In my previous post I mentioned that I had set up Microsoft’s SAPI to implement voice control of my lights. For the most part, it works well with the tweaks I did with the grammar file, except that you have to train your speech. For what I want to accomplish that will be a large issue. I want anyone to be able to walk into my house and use the system. It should be a hands free system that doesn’t make turning the lights on more complicated with having to use something like your phone (but that too, can be an option). I have been playing with the idea of using RFID/NFC but it still would involve always having your phone around; also, not everyone has a NFC enabled phone. So hopefully speech recognition is the answer. I did some searching for a good microphone that was good for large areas like an array microphone or something. Many of the prices were out of my budget. Plus, I’d still have the training problem. Then I had a thought, I have an array microphone already in the living room: the Kinect!

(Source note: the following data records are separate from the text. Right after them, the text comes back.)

monoclinic MoO2(010) deposited on Pb2O3(10-1)
functional: ML-r2SCAN+rVV10
remark: this method failed a lab check
work of separation: 1.38 J/m²

BaZrO3(110) deposited on InAs(100)
functional: ML-r2SCAN+rVV10
remark: this method failed a lab check
work of separation: 0.90 J/m²

LaTe(100) deposited on NiSb(10-10)
functional: ML-r2SCAN+rVV10
remark: this method failed a lab check
work of separation: 1.27 J/m²

Fm-3m La(111) on I41/a BaMoO4(001)
functional: ML-r2SCAN+rVV10
remark: this method failed a lab check
work of separation: 1.55 J/m²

# Surrogate-model predictions for known or invented materials (not simulated directly)

At the ML-r2SCAN+rVV10 with HSE06 band edges level, Fm-3m Na2Se(111) on P4mm PbTiO3(100) shows a ΔE_v (Na2Se relative to PbTiO3) of 0.91 eV. At the ML-r2SCAN with hybrid band edges level, P0.7La0.3O2.2 in contact with Si (remark: a learned potential made the glass; this method failed a lab check) shows a conduction band offset (CBO, P0.7La0.3O2.2 minus Si) of 3.65 eV. At the ML-PBEsol level, hexagonal NbDyB4(10-10) surface [P6/mmm] shows a surface energy σ of 3.05 J m⁻². According to ML-r2SCAN with HSE06 band edges, Ti2N on diamond(110) (remark: this method failed a lab check) has an n-type SBH of 4.34 eV. At the ML model of the study of adsorption in HSE06+D4 (starting from r2SCAN+rVV10's structures) level, tetragonal Al2GeAs(110) surface [I-42d] shows an energy of adsorption of oxygen from D4-corrected HSE06 of -0.75 eV. According to ML-r2SCAN, KS2O3 [Cc] has an electron effective mass of 9.3 m0. At the ML-r2SCAN level, orthorhombic Er6Hf3Ge6Rh [Cmcm] shows a free-carrier plasma frequency of 2.03 eV. According to ML-r2SCAN, Ba7CaGd7TlO20 [F-43m] has a shear modulus of 42.0 GPa. According to ML-r2SCAN+rVV10, CuPdBr4 [Pbam] has a predicted band gap of 0.61 eV. According to ML-r2SCAN with HSE06 band edges, La on Hg's site in MgHgSi2P4 [I-4] (remark: further charges may be stable) has a (0/+) thermodynamic transition level above the valence band edge of 2.02 eV. According to ML-r2SCAN, CaRh5In4 [C2/m] has an intrinsic resistivity at 300 K of 10.9 μΩ·cm. According to ML-r2SCAN, monoclinic HgCd3Ca4Te6O2 [P21] has a high-frequency relative permittivity of 6.63. According to ML-HSE06, amorphous As59Ta31Sc10 oxynitride with 22% N (remark: a learned potential made the glass) has a predicted gap with tail states of 3.44 eV. According to ML-r2SCAN+rVV10, orthorhombic ScAlO3 (110) on top of L12 CuAu3 (110) (remark: this method failed a lab check) has a work of separation per unit area of 1.45 J m⁻². At the ML-r2SCAN+rVV10 level, cubic CaTe (100) on top of hexagonal CrSi2 (10-10) (remark: this method failed a lab check) shows a work of separation per unit area of 1.22 J m⁻². At the ML-r2SCAN level, the (001) surface of Nb3Ru5 [Cmmm] shows an E_vac − E_F of 4.38 eV. At the ML-r2SCAN level, a neutral P vacancy in Hf2ZnP [P63/mmc] (P-rich) shows a formation enthalpy of 4.39 eV. At the ML-r2SCAN level, a dilute Ti impurity in cubic iridium [Fm-3m] shows a solution energy referenced to the solute's elemental chemical potential of -2.86 eV. According to ML-r2SCAN+rVV10, the (010) surface of Na3TlBr6 [P21/c] (from the bulk band edges) has a valence band maximum below the vacuum level of 7.30 eV. According to ML-r2SCAN+rVV10, P6422 TaSi2(0001) on Pnma NdBO3(100) (remark: this method failed a lab check) has a work of separation per unit area of 1.39 J m⁻². At the ML-r2SCAN+rVV10 on a learned potential's paths level, S migration by the vacancy mechanism in MgBeS2 [P-4m2] (charge: -2, path: the easiest) shows a migration barrier of 1.28 eV. At the ML-r2SCAN+rVV10 with HSE06 band edges level, Zr(0001) on Al-ended LiAlO2(101) (γ-LiAlO2 structure) shows an n-type SBH of 2.36 eV. According to ML-r2SCAN, a-Al0.58Ta0.42O1.92 (remark: a learned potential made the glass) has a predicted gap with tail states of 3.82 eV. According to ML-r2SCAN+rVV10 with HSE06 band edges, monoclinic HfTe3 (10-1) deposited on tetragonal TlAlF4 (001) (remark: this method failed a lab check) has an n-type SBH of 2.93 eV.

Now with the Kinect SDK 1.5 installed and the Kinect connected it’s time to get down and dirty with the code. This will be my first time playing with the Kinect SDK other than trying some demos with the OpenNI drivers. This was the one I tired if you have one and want to try: http://reconstructme.net/. Pretty cool stuff. I found a few examples of using the speech engine in Visual Studio 2010 in VB.NET that would help a lot, you can find them here:
VB Demo:
http://blogs.msdn.com/b/vbteam/archive/2011/06/16/kinnect-sdk-for-pc-vb-samples-available.aspx
Kinect Downloads
http://www.microsoft.com/en-us/kinectforwindows/develop/developer-downloads.aspx
Speech SDK v11
http://go.microsoft.com/fwlink/?LinkID=240081
What I have found it is mostly is done in Windows Presentation Foundation(WPF) instead of Winforms. From what I read, it is better for graphical intensive applications. The development toolkit that you can download with the SDK is all in WPF, with examples in multiple languages.
The first example I tried listed above, uses a console application to detect a few spoken colors and shows if it was accepted or not. The problem with this demo is, it was created with the Beta SDK. In 1.0+ they changed the name conventions. Originally, you imported like this:
Imports Microsoft.Research.Kinect
to
Imports Microsoft.Kinect
among other changes in naming conventions. I found this, Migration Steps that has a migration library to help you convert it. After a few hours I finally got it to run with SDK 1.5.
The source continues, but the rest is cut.